After taking Street’s class, Deering began a successful campaign and became a committeeperson for the state’s 16th Ward, Sixth Division. Now, the Democrat is running for state representative for the 181st District.
“I think nothing can be done unless we build coalitions,” he said of his campaign slogan, “Stand United.” “I am African-American. I am LGBTQ. And those are two very different things. If we, as a community, find ways to connect with people who necessarily aren’t like us or don’t look like us, we will find common issues and rally together to make sure things get done. If we stand united and stand together, we can really make impact happen. If we find issues that bring us together, we can really change this world and make sure the next generation of Americans, or Philadelphians, are prepared to live in a dynamic economy.”
If elected to represent the 181st District, Deering said he would prioritize community development within the district, which covers North Philadelphia.
“My goal is to empower people and to develop organizations within the district,” he said, adding that he plans to focus on economic, social and educational justice.
Additionally, Deering, who works in the nonprofit field, said he intends to combat poverty.
“Sometimes, people are born into these situations and they don’t realize they are going through poverty. These are the people I want to touch and try to connect with.”
He also said he wants to “raise the engagement of state representatives.”
“[I want to] help them connect with some of the people that are being left behind,” Deering said. “What we don’t want to do is leave people who have been living in the city for years behind. We need to find ways to empower them so they can continue to live in the city and experience a lift in the quality of life.”
If elected, Deering would unseat 15-term incumbent Curtis Thomas and become the first black openly gay state representative.
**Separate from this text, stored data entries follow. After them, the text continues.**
0.125, 0.625, 0.2481], ["Si", 0.375, 0.875, 0.2481], ["Si", 0.625, 0.125, 0.2481], ["Si", 0.875, 0.375, 0.2481], ["Si", 0.625, 0.625, 0.2481], ["Si", 0.875, 0.875, 0.2481], ["Si", 0.0, 0.0, 0.2127], ["Si", 0.25, 0.25, 0.2127], ["Si", 0.0, 0.5, 0.2127], ["Si", 0.25, 0.75, 0.2127], ["Si", 0.5, 0.0, 0.2127], ["Si", 0.75, 0.25, 0.2127], ["Si", 0.5, 0.5, 0.2127], ["Si", 0.75, 0.75, 0.2127], ["Si", 0.125, 0.375, 0.1772], ["Si", 0.375, 0.125, 0.1772], ["Si", 0.125, 0.875, 0.1772], ["Si", 0.375, 0.625, 0.1772], ["Si", 0.625, 0.375, 0.1772], ["Si", 0.875, 0.125, 0.1772], ["Si", 0.625, 0.875, 0.1772], ["Si", 0.875, 0.625, 0.1772], ["Si", 0.0, 0.25, 0.1418], ["Si", 0.25, 0.0, 0.1418], ["Si", 0.0, 0.75, 0.1418], ["Si", 0.25, 0.5, 0.1418], ["Si", 0.5, 0.25, 0.1418], ["Si", 0.75, 0.0, 0.1418], ["Si", 0.5, 0.75, 0.1418], ["Si", 0.75, 0.5, 0.1418], ["Si", 0.125, 0.125, 0.1063], ["Si", 0.375, 0.375, 0.1063], ["Si", 0.125, 0.625, 0.1063], ["Si", 0.375, 0.875, 0.1063], ["Si", 0.625, 0.125, 0.1063], ["Si", 0.875, 0.375, 0.1063], ["Si", 0.625, 0.625, 0.1063], ["Si", 0.875, 0.875, 0.1063], ["Si", 0.9952, 0.0069, 0.0718], ["Si", 0.2498, 0.246, 0.0699], ["Si", 0.9986, 0.4969, 0.0697], ["Si", 0.25, 0.7511, 0.0719], ["Si", 0.4999, 0.0011, 0.0704], ["Si", 0.7514, 0.2492, 0.0702], ["Si", 0.4964, 0.5041, 0.0724], ["Si", 0.7551, 0.7453, 0.0707], ["Si", 0.1194, 0.3682, 0.0346], ["Si", 0.3759, 0.1201, 0.0325], ["Si", 0.1249, 0.8799, 0.0395], ["Si", 0.3751, 0.6308, 0.0363], ["Si", 0.6203, 0.3786, 0.0381], ["Si", 0.8815, 0.1342, 0.0333], ["Si", 0.6329, 0.8791, 0.0375], ["Si", 0.872, 0.6138, 0.032], ["Si", 0.0288, 0.229, 0.9912], ["Si", 0.2262, 0.0108, 0.9998], ["Si", 0.9824, 0.7742, 0.0062], ["Si", 0.2666, 0.4829, 0.005], ["Si", 0.4751, 0.2818, 0.0029], ["Si", 0.7765, 0.9806, 0.0016], ["Si", 0.5265, 0.7375, 0.005], ["Si", 0.7097, 0.5157, 0.9984], ["O", 0.8018, 0.5147, 0.6387], ["O", 0.8545, 0.3105, 0.8269], ["O", 0.1008, 0.3161, 0.9573], ["O", 0.7431, 0.23, 0.9125], ["O", 0.4601, 0.1092, 0.7689], ["O", 0.8247, 0.271, 0.5897], ["O", 0.4747, 0.6614, 0.8386], ["O", 0.2561, 0.1833, 0.3897], ["O", 0.5734, 0.4464, 0.5887], ["O", 0.3259, 0.4103, 0.8386], ["O", 0.3163, 0.4244, 0.9164], ["O", 0.263, 0.1629, 0.8947], ["Nb", 0.278, 0.4675, 0.7457], ["O", 0.255, 0.8228, 0.388], ["O", 0.6852, 0.5035, 0.8325], ["O", 0.0782, 0.0123, 0.3857], ["O", 0.9051, 0.7849, 0.8451], ["O", 0.1986, 0.5379, 0.9696], ["Nb", 0.7659, 0.7402, 0.4401], ["O", 0.062, 0.7559, 0.9701], ["O", 0.5163, 0.9281, 0.5397], ["Nb", 0.656, 0.8462, 0.5277], ["O", 0.7329, 0.8006, 0.5724], ["O", 0.9173, 0.5736, 0.7035], ["O", 0.005, 0.5249, 0.9135], ["O", 0.916, 0.7816, 0.443], ["O", 0.7541, 0.7682, 0.7148], ["Nb", 0.7706, 0.125, 0.5604], ["Nb", 0.5217, 0.1248, 0.8136], ["Nb", 0.3445, 0.3078, 0.8812], ["O", 0.7918, 0.883, 0.7872], ["O", 0.9209, 0.5024, 0.3905], 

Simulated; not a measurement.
{"material": "amorphous Y₁O₀.₉₁N₀.₃₉ on 4H-SiC", "family": "amorphous insulators on GaN and silicon carbide", "design": {"channel": "4H-SiC", "host": "Y", "guest": null, "share": 0.5, "nitrogen": 0.3}, "what": "one periodic stack of partly crystallised Y₁O₀.₉₁N₀.₃₉ and 4H-SiC(0001), with two interfaces", "formula": "Y41C120H24N19O45Si120", "method": "Quenched from the melt with the learned potential PET-MAD, and partly relaxed in r²SCAN with the channel's inner planes held. The barriers use this stack's line-up, HSE06 edges for the channel, and dielectric-dependent PBE0 edges for the vibrating glass. The channel is two mirrored halves, whose backs are capped with hydrogen and face each other across a gap.", "check_against_measurements": {"summary": "Barriers for holes were compared with 18 photoemission values from three groups, mostly of simple oxides on GaN. A change of insulator within one group's values was 0.63 eV off, against 1.03 eV for predicting no change, but among the metal oxides alone it was hardly better than predicting no change. Barriers for electrons failed the same check (1.6 eV off, no better than no change), and oxynitrides, the interface's own dipole and the other properties are unchecked.", "properties": {"barrier for holes": {"bar": "missed, with an error in a change of 0.63 eV, where 0.5 was allowed and predicting no change gives 1.03", "least_change_taken_as_resolved": "0.65 eV"}}, "failed": {"barrier for electrons": "an error in a change of 1.63 eV, against a bar of 0.50 and 1.60 for predicting no change"}}, "known_limit": "Against 12 measured cases on GaN and SiC, ten of this method's conduction edges were within about 0.8 eV, as often high as low. MgO's was about 3 eV too low, and that of an oxide of Al and Ti 1.5 eV too high. So a change in the barrier for electrons between insulators was no better than predicting none.", "caveats": ["By our own rule, a cell is partly crystallised if its cations' strongest Bragg peak is over half a perfect crystal's. Glassy ones have 0.15 to 0.4 of it, and some lie between.", "The hybrid's gaps of these glasses can miss those of real films by about 2 eV either way. Silica's is 9.9 eV against a measured 8.9 (Afanas'ev and Stesmans, 2000), and MgO's barriers on GaN are 2.3 eV for holes and 0.1 for electrons, against a measured 1.2 and 2.8 (Supardan and colleagues, 2019)."], "quench_ps": 13.8, "partly_crystallised": true, "strongest_bragg_peak_of_the_cations": 0.521, "barriers_ev": {"electrons": 0.234, "holes": 0.069}, "r2scan_gap_at_one_k_point_ev": 0.808, "largest_force_left_ev_angstrom": 0.075, "structure_from_learned_potential": {"lattice_angstrom": [[9.228, 5.328, 0.0], [-9.228, 5.328, 0.0], [0.0, 0.0, 47.208]], "sites_fractional": [["Si", 0.001, 0.5012, 0.5817], ["Si", 0.1692, 0.8401, 0.5821], ["Si", 0.9895, 0.9979, 0.5833], ["Si", 0.1777, 0.3343, 0.583], ["Si", 0.3285, 0.6687, 0.5804], ["Si", 0.3328, 0.1686, 0.5744], ["Si", 0.5026, 0.5119, 0.5814], ["Si", 0.6673, 0.8356, 0.5726], ["Si", 0.515, 0.0038, 0.5835], ["Si", 0.6602, 0.3358, 0.5843], ["Si", 0.8406, 0.6696, 0.5822], ["Si", 0.8368, 0.1767, 0.5816], ["C", 0.165, 0.6718, 0.5675], ["C", 0.3414, 0.0026, 0.5686], ["C", 0.1611, 0.1619, 0.5673], ["C", 0.3352, 0.5054, 0.5674], ["C", 0.4979, 0.8329, 0.5665], ["C", 0.4986, 0.3409, 0.5677], ["C", 0.6732, 0.6701, 0.567], ["C", 0.8318, 0.0063, 0.5666], ["C", 0.6691, 0.1738, 0.5681], ["C", 0.8312, 0.4993, 0.5686], ["C", 0.002, 0.8378, 0.5682], ["C", 0.0078, 0.3367, 0.5683], ["Si", 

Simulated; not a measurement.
{"formula": "C14H24Cl2N4O10", "space_group": "P-1", "property": "refractive index and optical absorption", "method": {"name": "r²SCAN+rVV10 by independent particles, moved to HSE06's gap, without excitons, local fields, phonons or spin–orbit coupling", "program": "dft", "known_error": "In our tests on three crystals of molecules or rare-gas atoms the refractive index was 6 to 9% too high, partly because their relaxed cells are denser than the measured ones."}, "notes": ["Local fields, which are strong in a molecule or a molecular ion, would lower the index most along its bonds, and can halve the birefringence, though they hardly changed a carbonate's.", "The onsets rest on HSE06's gap, which is too narrow in such crystals, and leave out excitons, which lower a real edge and so take back much of that error, or reverse it. In our two tests, that gap lay 0.3 and 0.4 eV above the measured edge of absorption.", "Coordinates of k are in the reciprocal axes of the conventional cell.", "The remaining notes are on the crystal's structure and ground state.", "In a crystal of molecules, the gap in r²SCAN+rVV10 was typically 35 to 45% narrower than by G₀W₀ in our tests."], "structure": {"cell": {"a": 7.619, "b": 8.233, "c": 8.966, "alpha": 112.52, "beta": 105.98, "gamma": 94.65}, "sites": [["C", "2i", 0.0346, 0.4457, 0.229], ["C", "2i", 0.0765, 0.7485, 0.071], ["C", "2i", 0.1062, 0.236, 0.9417], ["C", "2i", 0.1134, 0.6409, 0.9245], ["C", "2i", 0.2133, 0.4246, 0.2295], ["C", "2i", 0.3083, 0.6183, 0.9318], ["C", "2i", 0.4404, 0.9384, 0.0201], ["H", "2i", -0.0133, 0.4695, 0.6533], ["H", "2i", 0.0601, 0.8482, 0.5964], ["H", "2i", 0.1401, 0.1529, 0.8302], ["H", "2i", 0.1871, 0.8182, 0.1934], ["H", "2i", 0.2488, 0.8748, 0.5678], ["H", "2i", 0.332, 0.4906, 0.3462], ["H", "2i", 0.3076, 0.486, 0.8389], ["H", "2i", 0.3072, 0.9777, 0.0204], ["H", "2i", 0.3254, 0.7452, 0.7714], ["H", "2i", 0.3927, 0.6391, 0.0599], ["H", "2i", 0.4633, 0.2827, 0.1153], ["H", "2i", 0.5106, 0.9407, 0.1447], ["O", "2i", 0.1669, 0.0728, 0.438], ["O", "2i", 0.1834, 0.82, 0.6206], ["O", "2i", 0.2924, 0.386, 0.5651], ["O", "2i", 0.4297, 0.1849, 0.3851], ["O", "2i", 0.4603, 0.1927, 0.658], ["N", "2i", 0.2488, 0.322, 0.0887], ["N", "2i", 0.404, 0.7514, 0.8887], ["Cl", "2i", 0.3387, 0.21, 0.5114]], "relaxed_in": "r²SCAN+rVV10", "starting_structure": "a measured one from the Crystallography Open Database"}, "values": {"refractive_index_at_long_wavelengths": 1.66, "electronic_permittivity": 2.76, "refractive_index_at_589_nm": 1.69, "refractive_index_at_589_nm_by_polarisation": {"at 17° from b": 1.56, "at 39° from c": 1.73, "at 7° from a": 1.76}, "birefringence_at_long_wavelengths": 0.183, "birefringence_at_589_nm": 0.202, "abbe_number": 36, "onset_of_direct_absorption_at_1_per_μm_eV": 5.24, "onset_above_band_gap_eV": 0.01, "onset_of_direct_absorption_at_10_per_μm_eV": 5.25, "direct_absorption_at_589_nm_per_μm": 0, "efficiency_of_an_ideal_solar_cell_0.5_μm_thick_by_direct_absorption_percent": 0.0}, "ground_state": {"method": "r²SCAN+rVV10", "program": "dft", "energy_above_hull_meV_per_atom": 491, "magnetic_order": "none"}, "notes_on_the_results": {"notes": ["Every transition is moved up by 0.83 eV, which makes the least direct gap 5.24 eV, as in HSE06. That is also its band gap, to within 0.02 eV.", "The transition across r²SCAN+rVV10's least direct gap, at the zone-boundary point k = (0, 0, 0.5), is weak: its Kane energy 2|p|²/m is 0.94 eV, as a mean over polarisations. That is summed over the 2 transitions within about 0.03 eV of the lowest. The first transition at that point whose mean Kane energy is 1 eV or more lies 0.65 eV higher. But absorption is strong just above that gap, so the transition across the least direct gap doesn't describe the edge.", "Some polarisation reaches 1 per μm at 5.24 eV, and at 5.41 eV all of them do, a spread of 0.17 eV. The first polarisation lies nearly perpendicular to the ab plane and the last at 24° from b, 89° apart.", "Up to 12 eV, the mean ε₂, smoothed by 0.1 eV, has 5 peaks, of which the lowest in energy and the most prominent are 1.8 at 5.3 eV, 3.6 at 6.1 eV, 3.2 at 6.5 eV and 2.2 at 9.6 eV.", "The remaining notes are on the crystal's structure and ground state.", "Its volume ends 6% smaller than in the measured structure from which it began. The calculation leaves out thermal and zero-point expansion."]}, "run_times": {"this_property": ["HSE06 single point with band energies (54 atoms, 12 k-points, bands at 6 k-points): 23 s on 16 vCPUs (AMD EPYC).", "r²SCAN+rVV10 single point with independent-particle optics (54 atoms, 36 k-points, 211 bands, k·p interpolation between the k-points): 24 s on 16 vCPUs (AMD EPYC).", "r²SCAN+rVV10 single point with independent-particle optics (54 atoms, 36 k-points, 1 k-point for the optics, 79 empty bands): 29 s on 16 vCPUs (Intel Xeon).", "Together these used 20 vCPU-minutes."]}}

Deering noted the importance of the public’s exposure to his intersectional identity.
“I think a young black kid in my community — who may be in a situation where people around him don’t necessarily accept his sexuality or tell him that he can’t be successful — will see someone like me out there being open about who I am.”
He added that he hopes to inspire the next generation to be “authentically themselves.”
“If the 181st District gives me the pleasure of representing them and being their voice, that’s going to be a big deal. That’s going to be thousands of people saying, ‘This queer black man is someone I feel represents me.”
Deering noted the racism LGBT people of color have experienced in the community and the steps advocates have made in fighting these issues. This includes Councilman Derek Green’s legislation, which passed in June, to allow the Philadelphia Commission on Human Relations to issue cease-and-desist orders to businesses that violate the LGBT-inclusive Fair Practices Ordinance. Green introduced the bill shortly after stories on racism in LGBT bars and nonprofits were brought to the forefront.
“I think that was a really good first start [but] I think we have a lot farther to go,” Deering said. “There’s a lack of exposure and diversity with the organizations that serve LGBTQ people in the city. If you put people of color, trans people and gender-nonconforming people in spaces where they are helping to influence the decision-making of a company and the direction of a company, I think it will help ease some of these issues that we have. When people don’t understand people, they tend to come up with stereotypes about how those people are and what those people are. We really need to learn how to expose each other and humanize ourselves so we’re not just stories and pictures that we see in the media.”
Deering said the city’s diversity motivated him to accomplish his goals. He grew up with a religious background and said he did not believe he could discuss his sexuality openly, nor did he believe he could advance his career if he came out.
“Moving to the city and seeing such a dynamic LGBTQ community and seeing people thrive in their careers while being authentically themselves has really inspired me. The city has the ability to heal some of these wounds,” Deering said about the effects of bias and bigotry.
“It’s not going to happen overnight,” he added. “If we start providing exposure and start doing the work now, I think we can really move forward.”
If Deering is elected, he would also be the second gay person serving in the state legislature, next to state Rep. Brian Sims. The candidate said the city needs more visible examples of LGBT people.
“We need another person in the state House to help Brian Sims. He’s the only one there and, while he is a very strong voice and strong advocate, I think he needs somebody to support him. Then, you have the ability to have more than one voice to speak for issues in the LGBTQ community, and we can also develop some sort of a caucus in the House that helps us work on some of those issues.”
Deering is aware that he is “not your average candidate,” since he does not come from a legacy of politicians, nor does he have a high-paying job. However, he hopes voters will see what he can bring to the table.
“I’m out here and I’m really just trying to make a positive change,” he said. “I think that my message is going to resonate with other people of this district because a lot of them are just everyday people trying to make sure they are surviving and their children have a bright future.”